JL: Baylor is such a weird thing for me personally because I got the tip on that story and we kind of broke it open as I was finishing up the book. The local media is interesting in the Baylor story because they didn’t report on it until it became a national story.
The player in that case had been under indictment for 13-and-a-half months before the Tribune wrote anything about it in Waco. Part of that first story with Sam Ukwuachu, after he was indicted, was the coaches saying stuff like, “He has some issues, he’s not gonna play this year because some stuff has come up.” One of the things I try to push on in the book is the euphemisms that they like to use. I respect the part of that that’s trying to protect the player, but the cynical part of me thinks they’re trying to protect the program.
Now that we know a whole lot about what went on at Baylor, we know that the coaching staff knew about players and the trouble they were getting into, they didn’t react in terms of holding them accountable, they kept them on the field, kept them practicing and kept them on scholarship so they could help the program win.
TSL: Baylor ultimately fired Art Briles and demoted university president Ken Starr, who later resigned and cut his ties with the school.

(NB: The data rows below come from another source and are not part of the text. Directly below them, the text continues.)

Crystal	Space group	Case	Method	Remark	Result	measured
Pm-3m SrTiO3(100) on Pa-3 MgSe2(100)	-	-	r2SCAN+rVV10 with HSE06 band edges	-	valence band discontinuity ΔEv (positive if higher in SrTiO3) -1.63 eV; conduction band discontinuity ΔEc (positive if higher in SrTiO3) -0.958 eV	-
Fm-3m Pt(110) on Pm-3m SrTiO3(110), fit 2	-	-	r2SCAN+rVV10	-	shortest interfacial contact distance 1.98 Å; interfacial dipole 0.770 eV	-
TaBO4(110)/cubic GaN(110)	-	-	r2SCAN+rVV10 with HSE06 band edges	-	valence band discontinuity ΔEv (positive if higher in TaBO4) -1.80 eV; conduction band discontinuity ΔEc (positive if higher in TaBO4) 0.494 eV	-
amorphous Si0.8Al0.2O1.38N0.35/4H-SiC insulator-semiconductor interface	-	-	r2SCAN with hybrid band edges	a learned potential made the glass; this method failed a lab check: barrier for electrons	conduction band discontinuity ΔEc (positive if higher in Si0.8Al0.2O1.38N0.35) 2.27 eV	-
KF(100)/Ba2ZrS4(001)	-	-	r2SCAN+rVV10 with HSE06 band edges	-	valence band discontinuity ΔEv (positive if higher in KF) -4.28 eV; conduction band discontinuity ΔEc (positive if higher in KF) 2.76 eV	-
AlN(10-10)/BP(100)	-	-	r2SCAN+rVV10 with HSE06 band edges	-	valence band discontinuity ΔEv (positive if higher in AlN) -2.18 eV; conduction band discontinuity ΔEc (positive if higher in AlN) 1.51 eV	-
BaF2(111) with a Pt(111) overlayer	-	-	r2SCAN+rVV10	-	shortest interfacial contact distance 2.19 Å; interfacial dipole 1.05 eV	-
InxGa1−xAs (x = 0.625)/Al0.6875Ga0.3125As0.6875Sb0.3125 interface, coherently strained to (001)-oriented In0.375Al0.625As	-	-	HSE06 with spin–orbit coupling	-	conduction band discontinuity ΔEc (positive if higher in Al0.6875Ga0.3125As0.6875Sb0.3125) 0.939 eV; valence band discontinuity ΔEv (positive if higher in In0.625Ga0.375As) 0.102 eV; theoretical Eg(In0.625Ga0.375As) 0.557 eV; theoretical Eg(Al0.6875Ga0.3125As0.6875Sb0.3125) 1.60 eV	-
CaF2(111) with a Mo(111) overlayer	-	-	r2SCAN+rVV10	this method failed a lab check: work of separation	ideal work of separation (W_sep) 0.628 J m-2	-
InAs/Al0.5625Ga0.4375P0.3125Sb0.6875 interface, coherently strained to (001)-oriented InP	-	-	HSE06 with spin–orbit coupling	-	conduction band discontinuity ΔEc (positive if higher in Al0.5625Ga0.4375P0.3125Sb0.6875) 1.14 eV; valence band discontinuity ΔEv (positive if higher in InAs) -0.128 eV; theoretical Eg(InAs) 0.319 eV; theoretical Eg(Al0.5625Ga0.4375P0.3125Sb0.6875) 1.33 eV	-
SnF3(100) with a PbBrF(001) overlayer	-	-	r2SCAN+rVV10	-	ideal work of separation (W_sep) 0.353 J m-2; shortest interfacial contact distance 2.50 Å; interfacial dipole -0.0361 eV	-
gamma-nickel(II) orthosilicate	-	-	DFT (r2SCAN)	-	enthalpy of formation -1.96 eV atom⁻¹	formation enthalpy -2.058 eV/atom (powder, 298.15 K)
Fm-3m NaBr(110) on I23 Bi12SiO20(110)	-	-	r2SCAN+rVV10 with HSE06 band edges	-	valence band discontinuity ΔEv (positive if higher in NaBr) -0.0995 eV; conduction band discontinuity ΔEc (positive if higher in NaBr) 1.87 eV	-
MgO2H2(0001) with an Ir(111) overlayer	-	-	r2SCAN+rVV10	-	shortest interfacial contact distance 2.56 Å; interfacial dipole 1.22 eV	-
P6/mmm ScB2(0001) on P21/c ZrO2(110)	-	-	r2SCAN+rVV10	-	shortest interfacial contact distance 2.07 Å; interfacial dipole 1.65 eV	-
tetragonal HfO2(101) with a MnTe(11-20) overlayer	-	-	r2SCAN+rVV10	-	ideal work of separation (W_sep) 0.910 J m-2; shortest interfacial contact distance 2.01 Å; interfacial dipole 0.856 eV	-
BeTe(110) with a monoclinic MoO2(10-1) overlayer	-	-	r2SCAN+rVV10 with HSE06 band edges	this method failed a lab check: a barrier's change between two metals on one substrate	barrier height ΦBn 2.11 eV; barrier height ΦBp 0.276 eV	-
AgInSe2(110) with a LiCl(100) overlayer	-	-	r2SCAN+rVV10	-	ideal work of separation (W_sep) 0.178 J m-2; shortest interfacial contact distance 2.77 Å; interfacial dipole -0.441 eV	-
WO3(001)/La2Si2O7(011)	-	-	r2SCAN+rVV10 with HSE06 band edges	-	valence band discontinuity ΔEv (positive if higher in WO3) -1.48 eV; conduction band discontinuity ΔEc (positive if higher in WO3) -6.77 eV	-
tetragonal GeO2(100) with an Al(100) overlayer	-	-	r2SCAN+rVV10	this method failed a lab check: work of separation	ideal work of separation (W_sep) 3.13 J m-2	-
NaF(100)/BaSe(100), fit 2	-	-	r2SCAN+rVV10 with HSE06 band edges	-	valence band discontinuity ΔEv (positive if higher in NaF) -4.37 eV; conduction band discontinuity ΔEc (positive if higher in NaF) 1.79 eV	-
Si1−xGex (x = 0.5)/Si1−xGex (x = 0.34375) interface, coherently strained to (001)-oriented Si	-	-	HSE06 with spin–orbit coupling	-	conduction band discontinuity ΔEc (positive if higher in Si0.65625Ge0.34375) -0.0650 eV; valence band discontinuity ΔEv (positive if higher in Si0.5Ge0.5) 0.160 eV; theoretical Eg(Si0.5Ge0.5) 0.781 eV; theoretical Eg(Si0.65625Ge0.34375) 0.875 eV	-
Be2Ni2OsTm	Cmmm, #65	-	DFT-LDA	-	enthalpy of formation -0.41 eV atom⁻¹	-
Ta3Ti	Immm, #71	partner: MgO(001), face: (1 1 0)	DFT (r2SCAN)	-	Wad on MgO(001) (r2SCAN) 1.48 J m-2; wetting ratio on MgO(001) (r2SCAN) 0.28	-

That was a good first step in the right direction, but I thought they were simply putting a band-aid on a gunshot wound.
JL: The finding of facts said the coaching staff would meet with these women and try to intervene, which is a very strange and inappropriate thing for an athletic staff to be doing. They weren’t reporting it up the chain, which is huge. They should have been telling someone who is supposed to be in charge of these things.
Art Briles took the blame as the head coach, but there was an entire culture there, where they were like, “We see what you’re doing. We’re not going to do anything about it. Everything will keep going. If you do get in trouble, we’ll tell the media you’ve got some issues, and no one’s gonna talk about it.”
TSL: And Art Briles will probably get another head coaching job with a major college football program.
JL: We understand that Briles is very good at coaching football, and that winning games and making money is the most important thing. People are like, “How can he get another job after this?” The book tries very hard to look at the system that’s in place to explain why that is.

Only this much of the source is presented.